Chinese economy entering long-term stagnation

In contrast, China's economy will face increasing difficulties: the IMF has lowered its forecast for China's GDP in 2022 to 3.3%, and this will be the beginning for China to slip into long-term economic stagnation. It is inevitable that China will continue to suffer from the triple burden of (1) reduced investment, (2) reduced exports by slowing global demand and trade friction with the US. and (3) consumption difficulties, by rising unemployment, less room to increase household debt. The slow process of bursting real estate bubble and deterioration of financial assets quality will continue.

 

There have been suspicious developments in the foreign currency market: despite a huge current account surplus of USD 317.3 billion in 2021, net foreign assets fell by USD 303.5 billion.

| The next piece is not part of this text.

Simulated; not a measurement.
{"film": "amorphous In–W oxide (In:W = 14:1)", "defect": "one added H", "series": "Added H atoms in amorphous In–W oxide (In:W = 14:1), from site to site", "method": "Plane-wave PAW DFT in our DFT code, at the one k-point (¼, ¼, ¼) and at the film's own fixed lattice. r²SCAN found the structures, with the middle of a smooth cutoff at 330 eV in the searches and then at 540 eV. HSE06, DD-PBE0 and HISS are single points at those structures, at 510 eV. DD-PBE0 has 1/ε∞ = 0.24 of exact exchange, by the film's calculated ε∞, and HISS is a double range-separated hybrid. An even number of electrons was relaxed without spin, and then tested for a lower magnetic state in r²SCAN, but in the hybrids' single points only at saddles with a narrow gap, and where W has about a fifth or more of r²SCAN's highest filled level. \"HSE06, relaxed\" is no single point, but has each structure converged again in HSE06. At each charge DFT relaxed starting structures about the site, and for a full shell that stayed there a learned potential proposed more. The lowest form at the site was taken, which needn't be the lowest in the cell. Where hops were searched, it then settled, step by step, into any lower minimum that it reaches, with its electrons kept, over less than 0.2 eV or before any hop, and values are for the settled form unless they say otherwise. No search was made for single electrons on one or two W ions, which r²SCAN may not hold. In a test HSE06 held one beside a hydroxyl on three of five W and on all of three Ti, so the hybrids may have lower forms, and another stable charge. H was searched throughout one sphere, of radius 3.5 Å about an O, so its forms lie at different places. At +1 it's a hydroxyl. At −1 it was searched as H⁻ on metal, and separately as a hydroxyl beside two electrons that metals trap, and a level takes the lower of those in each method unless it says otherwise. That second search mostly began by drawing two metals together as the O between them made way, or by making room for a lone pair on any Sn, Sb or Ge. It had no learned potential, hops or settling, so how fast its form arises is unknown, and charge 0 wasn't started from it. A formation energy has the Fermi level at the conduction edge, counts O from ½O₂ and H from ½H₂ at rest, and has Kumagai and Oba's correction for a charge's images. A level (q/q′) is the Fermi level at which those charges tie. Levels are counted from the same method's conduction edge in the perfect cell, with its atoms at rest, so a negative one is in the gap and a positive one in the band. That edge is at Γ, from a 2×2×2 mesh. Electrons that spread over more than a quarter of the atoms are the band's, and give no value. Atoms' shares and charges, lengths and harmonic wavenumbers are r²SCAN's. A free energy adds the ideal gas and three modes for each atom that comes or goes, and no other change in the film's vibrations or edges. To see whether the glass itself had relaxed, each full shell's form was undone, with any missing O put back in the best of up to 25 holes. A form one hop away wasn't, and may include such a gain. It's the end of one of the lowest few hops, and others may end lower. A metal counts as bonded to O and to H within 2.65 and 2.45 Å for In and 2.55 and 2.25 Å for W. A bond to O is broken or made if it passes that by 0.15 Å on both sides. Coordinates are in Å from the O, the vacant site, the H or the middle of two H.", "film's_making": "The film is modelled by 6 cubic and periodic cells of 156 atoms, with no surface and no hydrogen of their own. They're fully oxidised (In at +3, W at +6), so no cation dopes them, and they have no carriers. A learned potential cooled each from a melt, at 30 K/ps from 1,900 to 700 K, at no pressure. Its cations began mixed at random, and cells so small can't show whether they would separate. 1 more of this film's cells was dropped for beginning to crystallise. r²SCAN relaxed the cells to zero pressure, though a cube keeps a shear stress, mostly of 1 to 2 GPa, and aged them: it put a vacancy (neutral, and +2) or a proton at each O, or a hydride beside each metal atom, relaxed, undid that and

A total of USD 620.8 billion in 2021 external net worth disappearance is taking place. Whether it is an underground outflow of funds, huge investment losses or falsification of books, it is a matter of caution. The One Belt, One Road initiative has led to a surge in Chinese investment and loans to emerging economies, with China owing almost 50% of the $230 billion in emerging country debt, which is at risk of becoming a non-performing asset.

 

The year 2022 will be the first year in which the gap between the US and China will widen in terms of nominal economic growth, due in part to a slowdown in the Chinese economy, inflation in the US and a strong US dollar. The Chinese economy is increasingly likely to fall into the middle-income trap, and the possibility may emerge that it will not be able to catch up with the US forever.

 

 

Eurozone economies heading for difficulties

Another critical point is the changes in Europe. The unification and growth of the eurozone has been driven by Germany, and Germany's leap has been made possible by strengthening its tie with China and Russia. The shift towards greater dependence on Russia for energy and on China for trade was behind the eurozone's prosperity. Figure 18 shows China's imports and exports by country, and while China's imports from Japan, the US and South Korea remained almost flat over the decade from around 2011, it is imports from the eurozone, particularly Germany, grew significantly during that period. This pattern of Germany building up huge trade surpluses and financing its surpluses to southern Europe (Spain, Italy, Greece) through the ECB's euro system laid the foundation for the growth of the eurozone.

 

 

Such German-led eurozone prosperity is unlikely to be sustainable. First, relations with China will deteriorate. Also, the energy-dependence on Russia, was broken by the war in Ukraine. In other words, the growth scheme of the eurozone is coming under a big question mark.

 

However, the UK is the only European country that is free from such constraints. As soon after the UK left the EU through Brexit, its trade deficit with the eurozone fell significantly.

 

Thus, the medium- to long-term outlook is US prosperity, Eurozone difficulties and ever-greater stagnation in China. In this context, I think it is fair to say that Japan is trying to promote cooperation with the US and the UK, which is indeed an appropriate strategy from an economic perspective.

 

 

The Abe Government's diplomatic initiatives are likely to lead to significant economic results as well. These are the reasons why Musha Research rates Abe's politics as historic.